• Selected excerpt
--

To make sure that only one thread accesses a specific code within a parallel section you can use hpx::mutex and std::scoped_lock to take ownership of the given mutex mtx. For more information about mutexes please refer to Mutex.

OpenMP tasks#

Simple tasks#

OpenMP code:

// executed asynchronously by any available thread
#pragma omp task
{
    // task code
}

HPX equivalent:

#include <hpx/future.hpp>

auto future = hpx::async([](){
    // task code
});

or

#include <hpx/future.hpp>

hpx::post([](){
    // task code
}); // fire and forget

The tasks in HPX can be defined simply by using the async function and passing as argument the code you wish to run asynchronously. Another alternative is to use post which is a fire-and-forget method.

Tip

If you think you will like to synchronize your tasks later on, we suggest you use hpx::async which provides synchronization options, while hpx::post explicitly states that there is no return value or way to synchronize with the function execution. Synchronization options are listed below.

Task wait#

OpenMP code:

#pragma omp task
{
    // task code
}

#pragma omp taskwait
// code after completion of task

HPX equivalent:

#include <hpx/future.hpp>

hpx::async([](){
    // task code
}).get(); // wait for the task to complete

// code after completion of task

The get() function can be used to ensure that the task created with hpx::async is completed before the code continues executing beyond that point.

Multiple tasks synchronization#

OpenMP code:

#pragma omp task
{
    // task 1 code
}

#pragma omp task
{
    // task 2 code
}

#pragma omp taskwait
// code after completion of both tasks 1 and 2

HPX equivalent:

#include <hpx/future.hpp>

auto future1 = hpx::async([](){
    // task 1 code
});

auto future2 = hpx::async([](){
    // task 2 code
});

auto future = hpx::when_all(future1, future2).then([](auto&&){
    // code after completion of both tasks 1 and 2
});

If you would like to synchronize multiple tasks, you can use the hpx::when_all function to define which futures have to be ready and the then() function to declare what should be executed once these futures are ready.

--

• Task requirements
Answer these questions from the excerpt above on OpenMP tasks and their HPX equivalents.
1. Which two items can be used to ensure that only one thread accesses specific code within a parallel section?
2. Which HPX method is described as "fire-and-forget"?
3. Which function defines the futures that have to be ready when multiple tasks are synchronized?

• Information given
--

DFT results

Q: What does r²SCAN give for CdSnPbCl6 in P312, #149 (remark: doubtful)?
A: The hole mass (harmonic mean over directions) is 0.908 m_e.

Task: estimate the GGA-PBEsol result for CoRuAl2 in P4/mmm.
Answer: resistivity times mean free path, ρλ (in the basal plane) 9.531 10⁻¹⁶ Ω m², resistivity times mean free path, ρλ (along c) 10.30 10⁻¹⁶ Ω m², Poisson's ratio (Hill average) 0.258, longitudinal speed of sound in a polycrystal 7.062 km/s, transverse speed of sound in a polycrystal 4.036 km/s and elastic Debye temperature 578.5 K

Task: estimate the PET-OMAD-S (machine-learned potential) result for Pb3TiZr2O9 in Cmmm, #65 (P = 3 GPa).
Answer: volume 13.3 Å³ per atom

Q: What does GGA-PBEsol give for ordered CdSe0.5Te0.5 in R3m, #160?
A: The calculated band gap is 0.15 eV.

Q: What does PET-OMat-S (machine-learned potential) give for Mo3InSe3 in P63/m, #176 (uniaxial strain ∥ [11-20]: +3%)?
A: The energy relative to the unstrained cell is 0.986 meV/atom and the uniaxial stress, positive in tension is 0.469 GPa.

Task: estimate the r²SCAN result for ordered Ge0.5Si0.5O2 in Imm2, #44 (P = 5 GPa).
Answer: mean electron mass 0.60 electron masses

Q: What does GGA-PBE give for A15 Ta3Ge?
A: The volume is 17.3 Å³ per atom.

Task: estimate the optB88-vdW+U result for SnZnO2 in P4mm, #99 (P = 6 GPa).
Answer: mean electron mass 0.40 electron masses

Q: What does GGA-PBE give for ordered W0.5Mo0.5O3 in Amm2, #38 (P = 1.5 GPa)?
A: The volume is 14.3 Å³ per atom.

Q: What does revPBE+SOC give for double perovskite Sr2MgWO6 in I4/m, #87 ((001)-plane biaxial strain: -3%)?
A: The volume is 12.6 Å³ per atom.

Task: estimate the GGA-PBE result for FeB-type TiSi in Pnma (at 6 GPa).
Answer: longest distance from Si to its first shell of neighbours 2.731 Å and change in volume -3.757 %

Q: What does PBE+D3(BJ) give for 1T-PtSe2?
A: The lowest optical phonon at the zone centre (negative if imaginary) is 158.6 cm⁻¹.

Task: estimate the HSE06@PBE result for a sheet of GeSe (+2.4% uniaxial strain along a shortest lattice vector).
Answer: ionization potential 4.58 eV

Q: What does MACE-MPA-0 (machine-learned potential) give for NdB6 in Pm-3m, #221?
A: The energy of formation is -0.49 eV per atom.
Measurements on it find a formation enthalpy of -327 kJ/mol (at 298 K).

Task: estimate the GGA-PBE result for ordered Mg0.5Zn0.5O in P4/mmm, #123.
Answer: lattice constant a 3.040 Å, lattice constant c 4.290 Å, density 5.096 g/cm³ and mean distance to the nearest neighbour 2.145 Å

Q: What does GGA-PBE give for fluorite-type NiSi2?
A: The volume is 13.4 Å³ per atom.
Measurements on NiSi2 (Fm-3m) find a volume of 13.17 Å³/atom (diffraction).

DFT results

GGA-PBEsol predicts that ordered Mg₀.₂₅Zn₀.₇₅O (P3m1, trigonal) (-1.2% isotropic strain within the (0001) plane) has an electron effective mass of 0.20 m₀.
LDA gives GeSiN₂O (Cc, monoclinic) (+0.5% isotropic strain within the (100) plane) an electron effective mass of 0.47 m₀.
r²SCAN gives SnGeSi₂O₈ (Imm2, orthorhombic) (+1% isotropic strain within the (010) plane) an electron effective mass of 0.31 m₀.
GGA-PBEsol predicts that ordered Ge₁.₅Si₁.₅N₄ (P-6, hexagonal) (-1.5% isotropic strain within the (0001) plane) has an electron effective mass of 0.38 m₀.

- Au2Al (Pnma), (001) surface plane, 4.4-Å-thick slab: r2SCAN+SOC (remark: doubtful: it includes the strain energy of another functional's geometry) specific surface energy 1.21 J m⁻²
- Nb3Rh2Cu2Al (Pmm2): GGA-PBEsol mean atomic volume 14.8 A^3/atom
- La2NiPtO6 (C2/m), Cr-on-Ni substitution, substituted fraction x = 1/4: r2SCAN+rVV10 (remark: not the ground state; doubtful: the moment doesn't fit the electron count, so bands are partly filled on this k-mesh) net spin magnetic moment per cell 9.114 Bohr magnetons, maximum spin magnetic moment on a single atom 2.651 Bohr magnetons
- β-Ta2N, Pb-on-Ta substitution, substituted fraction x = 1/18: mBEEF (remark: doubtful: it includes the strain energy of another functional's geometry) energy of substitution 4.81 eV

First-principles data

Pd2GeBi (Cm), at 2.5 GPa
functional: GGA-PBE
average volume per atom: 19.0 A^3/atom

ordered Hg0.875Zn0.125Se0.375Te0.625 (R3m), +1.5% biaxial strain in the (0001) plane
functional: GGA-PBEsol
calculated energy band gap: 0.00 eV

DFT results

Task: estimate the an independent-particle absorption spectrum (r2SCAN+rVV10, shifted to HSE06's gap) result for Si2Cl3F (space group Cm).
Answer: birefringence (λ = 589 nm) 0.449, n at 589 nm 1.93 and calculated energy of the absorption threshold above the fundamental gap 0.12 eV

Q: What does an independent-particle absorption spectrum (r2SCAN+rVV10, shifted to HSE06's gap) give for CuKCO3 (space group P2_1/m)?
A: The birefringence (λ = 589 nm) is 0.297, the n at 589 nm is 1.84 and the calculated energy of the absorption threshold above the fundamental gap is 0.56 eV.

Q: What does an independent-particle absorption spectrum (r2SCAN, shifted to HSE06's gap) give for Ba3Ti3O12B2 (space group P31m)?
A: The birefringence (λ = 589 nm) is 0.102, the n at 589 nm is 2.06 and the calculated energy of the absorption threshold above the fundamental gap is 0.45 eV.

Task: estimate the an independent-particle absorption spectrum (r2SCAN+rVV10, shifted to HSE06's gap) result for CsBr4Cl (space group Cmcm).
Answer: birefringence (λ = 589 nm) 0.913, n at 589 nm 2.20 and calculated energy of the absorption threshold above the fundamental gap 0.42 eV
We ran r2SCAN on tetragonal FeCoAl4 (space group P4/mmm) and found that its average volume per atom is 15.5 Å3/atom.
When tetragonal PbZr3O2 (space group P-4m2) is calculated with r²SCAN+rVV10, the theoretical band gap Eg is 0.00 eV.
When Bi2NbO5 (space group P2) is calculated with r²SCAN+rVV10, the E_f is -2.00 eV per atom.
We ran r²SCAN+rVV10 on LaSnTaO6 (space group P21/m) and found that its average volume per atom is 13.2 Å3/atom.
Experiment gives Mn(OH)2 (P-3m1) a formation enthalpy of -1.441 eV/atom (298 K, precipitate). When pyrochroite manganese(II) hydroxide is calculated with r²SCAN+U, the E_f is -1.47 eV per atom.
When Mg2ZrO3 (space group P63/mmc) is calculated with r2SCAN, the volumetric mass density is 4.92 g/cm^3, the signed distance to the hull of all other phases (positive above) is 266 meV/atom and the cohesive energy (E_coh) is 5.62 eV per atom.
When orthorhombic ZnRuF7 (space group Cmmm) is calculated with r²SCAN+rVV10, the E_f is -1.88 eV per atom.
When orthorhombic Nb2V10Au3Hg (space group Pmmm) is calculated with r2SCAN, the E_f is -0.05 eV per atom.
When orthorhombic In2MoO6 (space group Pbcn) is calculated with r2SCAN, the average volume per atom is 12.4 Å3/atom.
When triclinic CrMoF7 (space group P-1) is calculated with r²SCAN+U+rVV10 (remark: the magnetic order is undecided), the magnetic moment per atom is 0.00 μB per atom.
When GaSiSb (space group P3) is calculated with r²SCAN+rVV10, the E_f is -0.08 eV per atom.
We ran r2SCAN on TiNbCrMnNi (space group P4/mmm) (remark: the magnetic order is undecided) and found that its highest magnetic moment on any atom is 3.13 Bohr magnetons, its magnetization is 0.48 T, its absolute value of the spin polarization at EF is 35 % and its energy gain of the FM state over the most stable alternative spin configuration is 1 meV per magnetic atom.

--

• Problem solution
1. hpx::mutex and std::scoped_lock.
2. hpx::post.
3. hpx::when_all.